Sunday, August 19, 2007

How Can Elmer's Glue Keep Calling Itself a Back-To-School Supply?

Nearly every August, when I'm hit with all the back-to-school ads, I see an enormous amount of Elmer's Glue placed front and center.



Can you believe this racket? What kind of a coup is this for Elmer's Glue? It's frickin' glue! You don't need glue in school! I mean what, for a crafts project? For sticking pipe cleaners on construction paper? Something you do in kindergarten and then never do again? For this you need four bottles of glue?



I remember we had white out in school. We may have even had a jar of rubber cement. But outside of shop class, where was the glue? My family owned, I think, a single container of glue, which more than amply met our glue needs for the entirety of my primary education.

Normally, I'd be pointing my finger at Elmer's, crying shame, and demanding that they stop pushing glue as a back-to-school necessity. But the thing is, I don't believe Elmer's is the real culprit here. Oh sure, they're riding this free publicity for all it's worth. But it seems like Office Depot type stores and stationers are pushing the glue all on their own. Like they perennially find themselves long on glue as autumn approaches and are forced to push their inventory like a waiter would push an overstocked Bordeaux.

And the parents are partially culpable as well, for buying into the glue scam. "I can't let Jayden be the only one without Glue!"

But then again, maybe the stationers advertise glue in their back-to-school sales to provide some kind of visual ballast in the ad. I mean, you've got erasers, rulers, mechanical pencils, notebooks. It's all so dry. So boring. It actually reminds you of, well, being in school. Not good. But the glue says fun. It says active. It says you're doing something.

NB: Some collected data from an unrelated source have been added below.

Relaxed surfaces of SrRh4As12 (Im-3)

Miller indices refer to the conventional cell with roughly a = 8.7 Å. A slab's termination, or an adsorbate's site, needn't be the most stable one. Unless it was free, the lattice is the bulk crystal's, which may come from another functional.

A (100) slab (24 As, 8 Rh and 2 Sr atoms), relaxed in r2SCAN with the first 17 atoms held:
34
Lattice="8.6044 0 0 0 8.6044 0 0 0 22.7326" pbc="T T F"
As 3.072 0 6.604
As 5.533 0 6.604
As 4.302 3.091 6.612
As 4.302 5.513 6.612
Rh 2.217 2.128 7.472
Rh 6.388 2.128 7.472
Rh 2.217 6.477 7.472
Rh 6.388 6.477 7.472
As 0 1.272 8.192
As 1.288 4.302 8.209
As 7.316 4.302 8.209
As 0 7.333 8.192
As 3.03 1.288 9.48
As 5.574 1.288 9.48
Sr 4.302 4.302 9.48
As 3.03 7.316 9.48
As 5.574 7.316 9.48
As 0 1.287 10.751
As 1.265 4.302 10.77
As 7.339 4.302 10.77
As 0 7.317 10.751
Rh 2.15 2.168 11.626
Rh 6.455 2.168 11.626
Rh 2.15 6.437 11.626
Rh 6.455 6.437 11.626
As 4.302 3.129 12.348
As 4.302 5.475 12.348
As 3.094 0 12.5
As 5.51 0 12.5
Sr 0 0 13.64
As 1.262 3.056 13.817
As 7.342 3.056 13.817
As 1.262 5.549 13.817
As 7.342 5.549 13.817

A (100) slab (24 As, 8 Rh and 2 Sr atoms), relaxed in r2SCAN with the first 17 atoms held:
34
Lattice="8.6044 0 0 0 8.6044 0 0 0 22.7326" pbc="T T F"
As 1.262 3.056 6.418
As 7.342 3.056 6.418
As 1.262 5.549 6.418
As 7.342 5.549 6.418
Sr 0 0 6.566
As 3.091 0 7.716
As 5.513 0 7.716
As 4.302 3.128 7.884
As 4.302 5.477 7.884
Rh 2.151 2.151 8.601
Rh 6.453 2.151 8.601
Rh 2.151 6.453 8.601
Rh 6.453 6.453 8.601
As 0 1.272 9.464
As 1.288 4.302 9.48
As 7.316 4.302 9.48
As 0 7.333 9.464
As 3.028 1.254 10.707
As 5.577 1.254 10.707
As 3.028 7.35 10.707
As 5.577 7.35 10.707
Sr 4.302 4.302 10.762
As 0 1.251 12.056
As 1.263 4.302 12.093
As 7.341 4.302 12.093
As 0 7.353 12.056
Rh 2.222 2.114 12.739
Rh 6.382 2.114 12.739
Rh 2.222 6.491 12.739
Rh 6.382 6.491 12.739
As 3.072 0 13.596
As 5.532 0 13.596
As 4.302 3.086 13.597
As 4.302 5.518 13.597

A (100) slab with H added as an adsorbate (24 As, 1 H, 8 Rh and 2 Sr atoms), relaxed in r2SCAN with the first 17 atoms held:
35
Lattice="8.6044 0 0 0 8.6044 0 0 0 22.7326" pbc="T T F"
As 3.072 0 6.604
As 5.533 0 6.604
As 4.302 3.091 6.612
As 4.302 5.513 6.612
Rh 2.217 2.128 7.472
Rh 6.388 2.128 7.472
Rh 2.217 6.477 7.472
Rh 6.388 6.477 7.472
As 0 1.272 8.192
As 1.288 4.302 8.209
As 7.316 4.302 8.209
As 0 7.333 8.192
As 3.03 1.288 9.48
As 5.574 1.288 9.48
Sr 4.302 4.302 9.48
As 3.03 7.316 9.48
As 5.574 7.316 9.48
As 0.009 1.278 10.748
As 0.009 7.327 10.748
As 1.275 4.302 10.77
As 7.345 4.302 10.773
Rh 2.156 2.156 11.597
Rh 6.471 2.168 11.63
Rh 2.156 6.449 11.597
Rh 6.471 6.436 11.63
As 4.3 3.123 12.347
As 4.3 5.482 12.347
As 5.558 0 12.548
As 3 0 12.703
Sr 0.103 0 13.691
As 7.358 3.046 13.802
As 1.286 3.053 13.796
As 1.286 5.552 13.796
As 7.358 5.559 13.802
H 5.85 0 14.067

A (100) slab with H added as an adsorbate (24 As, 1 H, 8 Rh and 2 Sr atoms), relaxed in r2SCAN with the first 17 atoms held:
35
Lattice="8.6044 0 0 0 8.6044 0 0 0 22.7326" pbc="T T F"
As 1.262 3.056 6.418
As 7.342 3.056 6.418
As 1.262 5.549 6.418
As 7.342 5.549 6.418
Sr 0 0 6.566
As 3.091 0 7.716
As 5.513 0 7.716
As 4.302 3.128 7.884
As 4.302 5.477 7.884
Rh 2.151 2.151 8.601
Rh 6.453 2.151 8.601
Rh 2.151 6.453 8.601
Rh 6.453 6.453 8.601
As 0 1.272 9.464
As 1.288 4.302 9.48
As 7.316 4.302 9.48
As 0 7.333 9.464
As 3.015 1.27 10.703
As 5.57 1.25 10.71
As 3.015 7.334 10.703
As 5.57 7.354 10.71
Sr 4.348 4.302 10.774
As 0.003 1.247 12.066
As 1.273 4.302 12.061
As 7.346 4.302 12.112
As 0.003 7.357 12.066
Rh 2.223 2.127 12.739
Rh 6.382 2.1 12.737
Rh 2.223 6.478 12.739
Rh 6.382 6.505 12.737
As 3.112 0 13.645
As 4.295 3.071 13.61
As 4.295 5.533 13.61
As 5.648 0 13.692
H 2.78 0 15.13

A (100) slab with O2H added as an adsorbate (24 As, 1 H, 2 O, 8 Rh and 2 Sr atoms), relaxed in r2SCAN with the first 17 atoms held:
37
Lattice="8.6044 0 0 0 8.6044 0 0 0 22.7326" pbc="T T F"
As 3.072 0 6.604
As 5.533 0 6.604
As 4.302 3.091 6.612
As 4.302 5.513 6.612
Rh 2.217 2.128 7.472
Rh 6.388 2.128 7.472
Rh 2.217 6.477 7.472
Rh 6.388 6.477 7.472
As 0 1.272 8.192
As 1.288 4.302 8.209
As 7.316 4.302 8.209
As 0 7.333 8.192
As 3.03 1.288 9.48
As 5.574 1.288 9.48
Sr 4.302 4.302 9.48
As 3.03 7.316 9.48
As 5.574 7.316 9.48
As 0.01 1.271 10.767
As 1.272 4.295 10.768
As 7.344 4.306 10.775
As 0.015 7.327 10.754
Rh 2.159 2.162 11.597
Rh 2.169 6.425 11.588
Rh 6.477 6.454 11.646
Rh 6.47 2.164 11.652
As 4.303 3.128 12.347
As 4.311 5.478 12.342
As 5.545 0.009 12.506
As 3.058 8.592 12.617
As 1.3 3.024 13.806
As 7.391 3.116 13.781
As 1.331 5.522 13.797
As 7.393 5.58 13.803
Sr 0.238 8.483 13.769
O 5.44 0.022 14.39
O 6.721 0.356 15.036
H 6.625 1.332 15.127

A (100) slab (24 As, 8 Rh and 2 Sr atoms), relaxed in RPBE with the first 17 atoms held:
34
Lattice="8.7298 0 0 0 8.7298 0 0 0 22.8327" pbc="T T F"
As 1.284 3.098 6.419
As 7.446 3.098 6.419
As 1.284 5.632 6.419
As 7.446 5.632 6.419
Sr 0 0 6.61
As 3.137 0 7.767
As 5.593 0 7.767
As 4.365 3.165 7.898
As 4.365 5.565 7.898
Rh 2.182 2.182 8.632
Rh 6.547 2.182 8.632
Rh 2.182 6.547 8.632
Rh 6.547 6.547 8.632
As 0 1.297 9.505
As 1.309 4.365 9.518
As 7.42 4.365 9.518
As 0 7.433 9.505
As 3.068 1.272 10.769
As 5.662 1.272 10.769
Sr 4.365 4.365 10.821
As 3.068 7.457 10.769
As 5.662 7.457 10.769
As 0 1.276 12.138
As 0 7.454 12.138
As 1.285 4.365 12.178
As 7.445 4.365 12.178
Rh 2.253 2.148 12.832
Rh 6.477 2.148 12.832
Rh 2.253 6.581 12.832
Rh 6.477 6.581 12.832
As 3.115 0 13.688
As 5.614 0 13.688
As 4.365 3.125 13.701
As 4.365 5.605 13.701

A (100) slab with O added as an adsorbate (24 As, 1 O, 8 Rh and 2 Sr atoms), relaxed in RPBE with the first 17 atoms held:
35
Lattice="8.7298 0 0 0 8.7298 0 0 0 22.8327" pbc="T T F"
As 3.116 0 6.613
As 5.613 0 6.613
As 4.365 3.13 6.605
As 4.365 5.6 6.605
Rh 2.248 2.163 7.476
Rh 6.482 2.163 7.476
Rh 2.248 6.566 7.476
Rh 6.482 6.566 7.476
As 0 1.297 8.208
As 1.309 4.365 8.221
As 7.42 4.365 8.221
As 0 7.433 8.208
As 3.068 1.309 9.518
As 5.662 1.309 9.518
Sr 4.365 4.365 9.518
As 3.068 7.42 9.518
As 5.662 7.42 9.518
As 0 1.317 10.826
As 1.287 4.363 10.839
As 7.443 4.363 10.839
As 0 7.427 10.801
Rh 2.196 2.2 11.691
Rh 6.533 2.2 11.691
Rh 2.179 6.542 11.696
Rh 6.551 6.542 11.696
As 4.365 3.199 12.44
As 4.365 5.602 12.407
As 3.136 0.009 12.563
As 5.594 0.009 12.563
Sr 0 0.018 13.72
As 1.243 5.554 13.877
As 7.487 5.554 13.877
As 1.736 3.066 14.055
As 6.994 3.066 14.055
O 0 2.417 14.498

A (100) slab with O added as an adsorbate (24 As, 1 O, 8 Rh and 2 Sr atoms), relaxed in RPBE with the first 17 atoms held:
35
Lattice="8.7298 0 0 0 8.7298 0 0 0 22.8327" pbc="T T F"
As 3.116 0 6.613
As 5.613 0 6.613
As 4.365 3.13 6.605
As 4.365 5.6 6.605
Rh 2.248 2.163 7.476
Rh 6.482 2.163 7.476
Rh 2.248 6.566 7.476
Rh 6.482 6.566 7.476
As 0 1.297 8.208
As 1.309 4.365 8.221
As 7.42 4.365 8.221
As 0 7.433 8.208
As 3.068 1.309 9.518
As 5.662 1.309 9.518
Sr 4.365 4.365 9.518
As 3.068 7.42 9.518
As 5.662 7.42 9.518
As 8.721 1.29 10.818
As 1.269 4.365 10.818
As 7.434 4.365 10.832
As 8.721 7.44 10.818
Rh 2.175 2.195 11.664
Rh 6.535 2.185 11.673
Rh 2.175 6.534 11.664
Rh 6.535 6.544 11.673
As 4.355 3.162 12.408
As 4.355 5.568 12.408
As 3.042 0 12.689
As 5.705 0 12.767
As 1.234 3.122 13.844
As 1.234 5.608 13.844
As 7.394 3.094 13.898
As 7.394 5.636 13.898
Sr 0.061 0 14.084
O 2.391 0 14.305

A (100) slab (24 As, 8 Rh and 2 Sr atoms), relaxed in RPBE with the first 17 atoms held:
34
Lattice="8.7298 0 0 0 8.7298 0 0 0 22.8327" pbc="T T F"
As 3.116 0 6.613
As 5.613 0 6.613
As 4.365 3.13 6.605
As 4.365 5.6 6.605
Rh 2.248 2.163 7.476
Rh 6.482 2.163 7.476
Rh 2.248 6.566 7.476
Rh 6.482 6.566 7.476
As 0 1.297 8.208
As 1.309 4.365 8.221
As 7.42 4.365 8.221
As 0 7.433 8.208
As 3.068 1.309 9.518
As 5.662 1.309 9.518
Sr 4.365 4.365 9.518
As 3.068 7.42 9.518
As 5.662 7.42 9.518
As 0 1.317 10.798
As 1.289 4.367 10.836
As 7.441 4.367 10.836
As 0 7.417 10.802
Rh 2.178 2.199 11.691
Rh 6.552 2.199 11.691
Rh 2.178 6.534 11.694
Rh 6.552 6.534 11.694
As 4.365 3.164 12.45
As 4.365 5.564 12.452
As 3.138 0 12.55
As 5.592 0 12.55
Sr 0 0.017 13.69
As 1.287 3.1 13.911
As 7.443 3.1 13.911
As 1.286 5.633 13.913
As 7.444 5.633 13.913

A (100) slab with CO added as an adsorbate (24 As, 1 C, 1 O, 8 Rh and 2 Sr atoms), relaxed in RPBE with the first 17 atoms held:
36
Lattice="8.7298 0 0 0 8.7298 0 0 0 22.8327" pbc="T T F"
As 1.284 3.098 6.419
As 7.446 3.098 6.419
As 1.284 5.632 6.419
As 7.446 5.632 6.419
Sr 0 0 6.61
As 3.137 0 7.767
As 5.593 0 7.767
As 4.365 3.165 7.898
As 4.365 5.565 7.898
Rh 2.182 2.182 8.632
Rh 6.547 2.182 8.632
Rh 2.182 6.547 8.632
Rh 6.547 6.547 8.632
As 0 1.297 9.505
As 1.309 4.365 9.518
As 7.42 4.365 9.518
As 0 7.433 9.505
As 3.109 7.468 10.745
As 3.09 1.289 10.759
As 5.678 1.268 10.781
Sr 4.389 4.384 10.836
As 5.691 7.45 10.792
As 0.01 1.304 12.146
As 7.46 4.363 12.142
As 0.042 7.492 12.123
As 1.294 4.377 12.169
Rh 2.26 2.168 12.82
Rh 6.49 2.183 12.83
Rh 2.264 6.596 12.8
Rh 6.559 6.583 13.003
As 3.14 0.018 13.638
As 4.374 3.139 13.713
As 5.596 0.097 13.794
As 4.299 5.606 13.753
C 7.259 6.217 14.742
O 7.691 6.028 15.797

A (100) slab with CO added as an adsorbate (24 As, 1 C, 1 O, 8 Rh and 2 Sr atoms), relaxed in RPBE with the first 17 atoms held:
36
Lattice="8.7298 0 0 0 8.7298 0 0 0 22.8327" pbc="T T F"
As 3.116 0 6.613
As 5.613 0 6.613
As 4.365 3.13 6.605
As 4.365 5.6 6.605
Rh 2.248 2.163 7.476
Rh 6.482 2.163 7.476
Rh 2.248 6.566 7.476
Rh 6.482 6.566 7.476
As 0 1.297 8.208
As 1.309 4.365 8.221
As 7.42 4.365 8.221
As 0 7.433 8.208
As 3.068 1.309 9.518
As 5.662 1.309 9.518
Sr 4.365 4.365 9.518
As 3.068 7.42 9.518
As 5.662 7.42 9.518
As 0 1.31 10.801
As 1.288 4.365 10.833
As 7.442 4.365 10.833
As 0 7.419 10.803
Rh 2.177 2.197 11.692
Rh 6.552 2.197 11.692
Rh 2.178 6.532 11.694
Rh 6.552 6.532 11.694
As 4.365 5.563 12.446
As 3.141 0 12.543
As 5.589 0 12.543
As 4.365 3.165 12.45
Sr 0 0.03 13.743
As 1.287 3.106 13.905
As 7.443 3.106 13.905
As 1.282 5.639 13.911
As 7.448 5.639 13.911
C 8.703 0.998 16.455
O 8.692 1.421 17.515

A (100) slab (36 As, 12 Rh and 3 Sr atoms), relaxed in r2SCAN with the first 17 atoms held:
51
Lattice="8.6044 0 0 0 8.6044 0 0 0 27.0349" pbc="T T F"
As 0 1.272 12.019
As 1.288 4.302 12.002
As 7.316 4.302 12.002
As 0 7.333 12.019
Rh 2.151 2.151 12.882
Rh 6.453 2.151 12.882
Rh 2.151 6.453 12.882
Rh 6.453 6.453 12.882
As 4.302 3.03 13.745
As 4.302 5.574 13.745
As 3.014 0 13.761
As 5.59 0 13.761
Sr 0 0 15.033
As 1.272 3.014 15.033
As 7.333 3.014 15.033
As 1.272 5.59 15.033
As 7.333 5.59 15.033
As 3.06 0 7.86
As 5.545 0 7.86
As 4.302 3.086 7.911
As 4.302 5.518 7.911
Rh 2.225 2.112 8.757
Rh 6.379 2.112 8.757
Rh 2.225 6.493 8.757
Rh 6.379 6.493 8.757
As 0 1.249 9.416
As 1.27 4.302 9.366
As 7.334 4.302 9.366
As 0 7.355 9.416
As 3.026 1.262 10.77
As 5.579 1.262 10.77
Sr 4.302 4.302 10.795
As 3.026 7.343 10.77
As 5.579 7.343 10.77
As 3.032 0 16.339
As 5.572 0 16.339
As 4.302 3.027 16.313
As 4.302 5.578 16.313
Rh 2.15 2.144 17.117
Rh 6.454 2.144 17.117
Rh 2.15 6.461 17.117
Rh 6.454 6.461 17.117
As 0 1.195 17.933
As 0 7.409 17.933
As 1.24 4.302 18.147
As 7.365 4.302 18.147
As 3.033 1.255 19.323
As 5.572 1.255 19.323
Sr 4.302 4.302 19.268
As 3.033 7.35 19.323
As 5.572 7.35 19.323

A (110) slab (24 As, 8 Rh and 2 Sr atoms), relaxed in r2SCAN with the first 14 atoms held:
34
Lattice="7.4517 0 0 -2.4839 7.0255 0 0 0 26.6692" pbc="T T F"
As 3.49 1.244 11.063
As 4.958 3.321 11.063
Rh 1.242 1.756 11.974
As 1.478 4.224 11.963
Rh 3.726 5.269 11.974
As -1.478 6.314 11.986
As 4.977 0.192 12.885
As 6.446 2.269 12.885
As -0.009 5.276 13.784
As 2.474 1.942 14.117
As 3.962 4.045 14.117
Sr 0 0 15.016
Rh 3.726 0 15.016
Rh -1.242 3.513 15.016
As 4.824 1.858 7.847
As 1.536 0.446 7.991
As 5.059 5.428 7.991
Sr 2.395 3.575 8.738
Rh 3.762 0.063 9.071
Rh 6.162 3.458 9.071
As 0.054 1.515 9.778
As 3.557 6.47 9.778
As 0.018 5.256 10.114
As 0.99 3.023 15.895
As 2.448 5.084 15.895
As 5.001 1.733 16.39
As -1.435 4.734 17.175
As 0.026 6.8 17.175
Rh 1.279 1.794 17.818
Rh 3.703 5.222 17.818
As 6.576 0.619 17.973
As 3.457 2.825 18.104
As 0.102 3.681 18.857
As 1.532 5.702 18.857

A (310) slab (48 As, 16 Rh and 4 Sr atoms), relaxed in r2SCAN with the first 23 atoms held:
68
Lattice="8.6044 0 0 -4.3022 13.6048 0 0 0 26.5918" pbc="T T F"
As 0 13.064 11.236
As 1.288 3.927 11.384
As 7.316 3.927 11.384
As 4.302 8.427 11.544
Rh 2.151 0 12.343
Rh 6.453 0 12.343
As 4.302 5.178 13.142
As -1.288 9.677 13.301
As 1.288 9.677 13.301
As 0 0.541 13.45
As -1.272 6.395 13.565
As 1.272 6.395 13.565
Rh 2.151 4.081 13.703
Rh 6.453 4.081 13.703
Sr 4.302 10.884 13.703
As 3.03 1.768 13.842
As 5.574 1.768 13.842
As 4.302 7.622 13.957
As -1.288 12.09 14.105
As 1.288 12.09 14.105
As 0 2.985 14.265
Rh -2.151 8.163 15.064
Rh 2.151 8.163 15.064
As 0 2.542 7.926
As 3.052 6.937 7.853
As 5.552 6.937 7.853
As 3.115 3.668 8.259
As 5.49 3.668 8.259
Sr 0 8.106 8.308
As 0 4.916 8.45
Rh 2.121 1.457 8.497
Rh 6.484 1.457 8.497
As -3.073 12.742 8.475
As 3.073 12.742 8.475
As 3.051 9.361 8.678
As 5.554 9.361 8.678
As 4.302 0.349 8.866
Rh 2.16 5.454 9.681
Rh 6.445 5.454 9.681
As 0 10.677 10.298
As 1.264 1.502 10.644
As 7.341 1.502 10.644
As 4.302 6.026 10.713
As -3.024 11.84 10.82
As 3.024 11.84 10.82
Sr 4.302 2.718 11.03
Rh -2.155 9.53 11.024
Rh 2.155 9.53 11.024
As -1.272 7.234 11.144
As 1.272 7.234 11.144
As 3.046 4.358 15.996
As 5.558 4.358 15.996
As 4.302 13.359 15.97
As 3.056 0.885 16.257
As 5.548 0.885 16.257
As 0 8.734 16.277
Rh -2.123 12.205 16.27
Rh 2.123 12.205 16.27
Sr 0 5.588 16.516
As -3.104 9.983 16.478
As 3.104 9.983 16.478
As 0 2.231 16.706
As 0 11.116 16.832
As 3.04 6.739 16.915
As 5.565 6.739 16.915
Rh 2.295 2.724 17.506
Rh 6.309 2.724 17.506
As 4.302 2.888 18.629

A (301) slab (48 As, 16 Rh and 4 Sr atoms), relaxed in r2SCAN with the first 27 atoms held:
68
Lattice="8.6044 0 0 4.3022 13.6048 0 0 0 26.5608" pbc="T T F"
As 4.302 2.16 11.225
As 4.302 11.137 11.502
As 7.333 8.301 11.915
As 9.876 8.301 11.915
As 3.014 5.04 12.168
As 5.59 5.04 12.168
Rh 2.151 2.721 12.322
Rh 6.453 2.721 12.322
As 1.288 0.402 12.476
As 7.316 0.402 12.476
As 7.333 10.745 12.729
As 9.876 10.745 12.729
As 4.302 7.91 13.142
As 8.604 3.282 13.419
Sr 4.302 0 13.683
Rh 2.151 6.802 13.683
Rh 6.453 6.802 13.683
As 4.302 10.323 13.946
As 8.604 5.695 14.223
As 3.03 2.859 14.636
As 5.574 2.859 14.636
As 5.59 13.203 14.889
As 11.619 13.203 14.889
Rh 6.453 10.884 15.043
Rh 10.756 10.884 15.043
As 7.316 8.565 15.197
As 9.893 8.565 15.197
As 8.604 5.087 7.93
Sr 4.302 10.976 8.444
Rh 2.143 4.088 8.532
Rh 6.462 4.088 8.532
As 8.604 7.454 8.637
As 4.302 3.099 8.855
As 1.285 0.122 9.189
As 7.319 0.122 9.189
As 7.372 10.483 9.422
As 9.837 10.483 9.422
As 3.043 5.925 9.701
As 5.561 5.925 9.701
Rh 6.528 8.184 9.73
Rh 10.681 8.184 9.73
As 1.268 2.505 10.022
As 7.336 2.505 10.022
As 8.604 13.41 10.32
As 4.302 8.741 10.666
Sr 8.604 5.393 11.031
Rh 6.451 12.247 11.021
Rh 10.758 12.247 11.021
As 3.046 5.29 15.384
As 5.559 5.29 15.384
As 8.604 2.478 15.884
As 8.604 11.563 16.066
Rh 2.153 1.343 16.328
Rh 6.451 1.343 16.328
As 8.604 4.867 16.684
Sr 4.302 8.324 16.653
As 4.302 0.202 16.803
As 5.56 11.105 17.389
As 11.649 11.105 17.389
Rh 2.251 5.473 17.56
Rh 6.354 5.473 17.56
As 7.385 7.711 17.6
As 9.824 7.711 17.6
As 3.113 3.13 17.868
As 5.492 3.13 17.868
As 5.54 13.474 18.146
As 11.669 13.474 18.146
As 4.302 5.718 18.694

So I checked out the Elmer's website, and yeah, they're milking this for all it's worth. If you don't have a tube of glue in your bag on the first day of school, then you're one sorry motherfucker. I mean, can you believe this site? Teacher's corner? Lesson plan tips? This is a company whose sole purpose is to manufacture polyvinly acetate polymer adhesive. But they want to tell me how to make sure children don't hog space at the water fountain. So yes, they're milking the whole back-to-school ambassador status.

Do you think maybe that in the ye-olden days of American school that glue really was a vital school supply? And that as glue has gradually been phased out as an academic tool, the back-to-school retail industry just hasn't caught up yet? That would probably be the most charitable way to look at it, so maybe I'll just leave it at that and give everyone the benefit of the doubt.